Skip to main content

Overview

Tasks represent individual page crawls within a job. Each task tracks the crawl status, response time, cache performance, and any errors for a specific URL.

List Tasks for Job

GET /v1/jobs/{job_id}/tasks?page=1&limit=50&status=failed&status_code=404
Authorization: Bearer <token>

Path Parameters

job_id
string
required
Unique job identifier

Query Parameters

limit
integer
default:50
Results per page (max 200)
offset
integer
default:0
Number of results to skip
status
string
Filter by task status: pending, running, completed, failed
cache
string
Filter by cache status: hit, miss
  • miss: Pages with MISS or EXPIRED cache status (could benefit from cache warming)
  • hit: Pages with HIT or DYNAMIC cache status (cache performing optimally)

####################

* Task requirements *
Use the web page on listing tasks for a job to answer these questions.
(a) What does each task represent within a job?
(b) What is the maximum number of results per page that "limit" allows?
(c) Which two cache statuses do pages under the "miss" filter have?

####################

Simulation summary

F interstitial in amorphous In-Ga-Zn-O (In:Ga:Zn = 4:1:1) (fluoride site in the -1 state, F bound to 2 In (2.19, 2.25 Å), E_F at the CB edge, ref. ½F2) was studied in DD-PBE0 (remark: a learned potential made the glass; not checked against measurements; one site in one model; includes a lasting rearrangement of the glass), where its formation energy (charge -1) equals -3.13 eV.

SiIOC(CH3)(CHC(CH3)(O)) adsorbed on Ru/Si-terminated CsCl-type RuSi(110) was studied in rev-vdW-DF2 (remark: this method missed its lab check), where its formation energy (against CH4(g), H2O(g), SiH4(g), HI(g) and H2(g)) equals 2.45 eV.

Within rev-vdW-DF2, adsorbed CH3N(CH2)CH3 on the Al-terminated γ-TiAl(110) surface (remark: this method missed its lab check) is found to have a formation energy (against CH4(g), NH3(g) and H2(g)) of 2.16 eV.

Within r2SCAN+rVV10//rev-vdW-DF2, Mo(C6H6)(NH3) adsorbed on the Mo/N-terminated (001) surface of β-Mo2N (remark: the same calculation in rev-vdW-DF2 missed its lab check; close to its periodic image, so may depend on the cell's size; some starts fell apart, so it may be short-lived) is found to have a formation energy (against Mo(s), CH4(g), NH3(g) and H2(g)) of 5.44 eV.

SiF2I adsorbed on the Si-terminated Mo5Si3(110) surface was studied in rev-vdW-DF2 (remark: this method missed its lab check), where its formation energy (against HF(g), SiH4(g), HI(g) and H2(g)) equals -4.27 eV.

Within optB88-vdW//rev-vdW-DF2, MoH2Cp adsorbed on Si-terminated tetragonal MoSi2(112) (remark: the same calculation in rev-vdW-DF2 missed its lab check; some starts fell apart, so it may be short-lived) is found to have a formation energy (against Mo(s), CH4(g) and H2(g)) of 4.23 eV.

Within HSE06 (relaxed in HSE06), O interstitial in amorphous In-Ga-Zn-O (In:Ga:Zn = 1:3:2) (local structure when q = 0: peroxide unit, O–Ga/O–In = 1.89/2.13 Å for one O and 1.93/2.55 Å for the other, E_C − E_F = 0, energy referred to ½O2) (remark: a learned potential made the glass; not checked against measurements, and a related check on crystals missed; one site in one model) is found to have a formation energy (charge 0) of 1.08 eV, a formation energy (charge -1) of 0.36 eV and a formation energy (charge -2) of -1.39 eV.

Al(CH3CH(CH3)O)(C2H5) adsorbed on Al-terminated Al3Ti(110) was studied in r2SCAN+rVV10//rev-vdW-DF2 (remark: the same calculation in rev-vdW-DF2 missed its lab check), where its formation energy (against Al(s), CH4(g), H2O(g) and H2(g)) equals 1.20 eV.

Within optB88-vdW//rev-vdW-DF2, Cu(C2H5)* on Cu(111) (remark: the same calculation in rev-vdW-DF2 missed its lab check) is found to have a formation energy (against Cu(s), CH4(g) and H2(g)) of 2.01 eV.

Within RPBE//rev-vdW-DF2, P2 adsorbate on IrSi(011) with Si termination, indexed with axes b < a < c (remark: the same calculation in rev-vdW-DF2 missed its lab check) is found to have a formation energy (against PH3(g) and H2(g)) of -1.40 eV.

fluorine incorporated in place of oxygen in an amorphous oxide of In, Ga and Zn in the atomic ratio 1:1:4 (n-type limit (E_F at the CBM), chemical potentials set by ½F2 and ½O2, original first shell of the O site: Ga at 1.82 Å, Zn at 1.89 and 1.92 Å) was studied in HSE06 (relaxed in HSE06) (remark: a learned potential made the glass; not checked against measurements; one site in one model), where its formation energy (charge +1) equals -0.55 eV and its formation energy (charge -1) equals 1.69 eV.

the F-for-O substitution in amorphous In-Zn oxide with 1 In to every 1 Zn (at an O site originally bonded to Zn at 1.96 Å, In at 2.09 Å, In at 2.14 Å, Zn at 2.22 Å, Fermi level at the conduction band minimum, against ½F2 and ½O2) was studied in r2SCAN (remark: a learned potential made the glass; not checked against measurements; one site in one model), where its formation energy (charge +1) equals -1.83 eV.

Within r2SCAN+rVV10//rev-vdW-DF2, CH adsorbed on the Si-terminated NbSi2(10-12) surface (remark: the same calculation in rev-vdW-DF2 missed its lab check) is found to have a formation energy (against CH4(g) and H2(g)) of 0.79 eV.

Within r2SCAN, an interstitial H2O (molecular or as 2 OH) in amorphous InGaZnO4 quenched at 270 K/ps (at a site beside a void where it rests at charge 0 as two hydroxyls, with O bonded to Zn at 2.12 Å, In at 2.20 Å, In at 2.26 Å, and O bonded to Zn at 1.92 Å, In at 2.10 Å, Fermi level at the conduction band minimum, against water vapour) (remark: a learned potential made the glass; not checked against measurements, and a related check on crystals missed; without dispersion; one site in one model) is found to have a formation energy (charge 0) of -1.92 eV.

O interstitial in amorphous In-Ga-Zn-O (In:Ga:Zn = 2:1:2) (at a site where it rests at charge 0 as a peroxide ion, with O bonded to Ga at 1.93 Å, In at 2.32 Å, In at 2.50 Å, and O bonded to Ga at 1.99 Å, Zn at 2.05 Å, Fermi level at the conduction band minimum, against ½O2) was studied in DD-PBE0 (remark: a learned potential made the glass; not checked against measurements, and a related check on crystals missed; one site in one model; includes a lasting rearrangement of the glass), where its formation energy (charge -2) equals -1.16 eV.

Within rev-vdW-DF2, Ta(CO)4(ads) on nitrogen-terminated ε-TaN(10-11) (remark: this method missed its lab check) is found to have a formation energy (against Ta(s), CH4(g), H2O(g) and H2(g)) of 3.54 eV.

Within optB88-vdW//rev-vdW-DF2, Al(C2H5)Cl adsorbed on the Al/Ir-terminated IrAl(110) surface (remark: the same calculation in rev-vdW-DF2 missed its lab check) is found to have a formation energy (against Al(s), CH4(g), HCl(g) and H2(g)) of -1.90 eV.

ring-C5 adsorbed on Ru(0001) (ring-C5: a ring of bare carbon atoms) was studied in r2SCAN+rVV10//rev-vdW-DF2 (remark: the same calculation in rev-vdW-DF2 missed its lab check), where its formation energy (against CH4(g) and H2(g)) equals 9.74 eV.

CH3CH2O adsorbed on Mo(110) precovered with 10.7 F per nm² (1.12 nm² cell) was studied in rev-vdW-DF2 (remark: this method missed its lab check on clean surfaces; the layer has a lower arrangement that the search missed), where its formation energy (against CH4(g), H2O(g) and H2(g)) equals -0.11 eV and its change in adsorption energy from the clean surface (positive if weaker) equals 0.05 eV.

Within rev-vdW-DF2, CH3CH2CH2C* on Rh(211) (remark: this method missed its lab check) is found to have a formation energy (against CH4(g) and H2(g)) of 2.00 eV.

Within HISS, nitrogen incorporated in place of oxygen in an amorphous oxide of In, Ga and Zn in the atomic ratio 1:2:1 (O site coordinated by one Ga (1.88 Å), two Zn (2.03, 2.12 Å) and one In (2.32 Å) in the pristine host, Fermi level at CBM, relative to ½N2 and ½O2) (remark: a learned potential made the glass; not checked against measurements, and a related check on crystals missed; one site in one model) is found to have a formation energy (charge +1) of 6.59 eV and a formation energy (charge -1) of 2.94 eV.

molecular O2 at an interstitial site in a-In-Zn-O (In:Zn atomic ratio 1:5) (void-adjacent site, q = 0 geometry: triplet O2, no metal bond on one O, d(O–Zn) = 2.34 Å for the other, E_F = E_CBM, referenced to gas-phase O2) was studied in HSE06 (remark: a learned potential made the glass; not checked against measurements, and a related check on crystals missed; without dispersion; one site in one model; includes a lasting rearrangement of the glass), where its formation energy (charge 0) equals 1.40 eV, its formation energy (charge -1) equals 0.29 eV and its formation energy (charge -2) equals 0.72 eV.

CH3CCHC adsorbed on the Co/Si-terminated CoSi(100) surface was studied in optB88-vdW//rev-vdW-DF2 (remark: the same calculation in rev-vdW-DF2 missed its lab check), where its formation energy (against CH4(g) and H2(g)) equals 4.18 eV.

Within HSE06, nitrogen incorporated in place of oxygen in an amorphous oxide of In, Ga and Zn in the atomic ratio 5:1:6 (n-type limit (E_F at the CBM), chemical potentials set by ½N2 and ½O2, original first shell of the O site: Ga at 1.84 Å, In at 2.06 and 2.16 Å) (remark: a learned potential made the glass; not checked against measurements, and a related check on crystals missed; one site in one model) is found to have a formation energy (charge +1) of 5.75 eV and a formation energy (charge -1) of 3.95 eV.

####################

* Task solution *
(a) An individual page crawl
(b) 200
(c) MISS or EXPIRED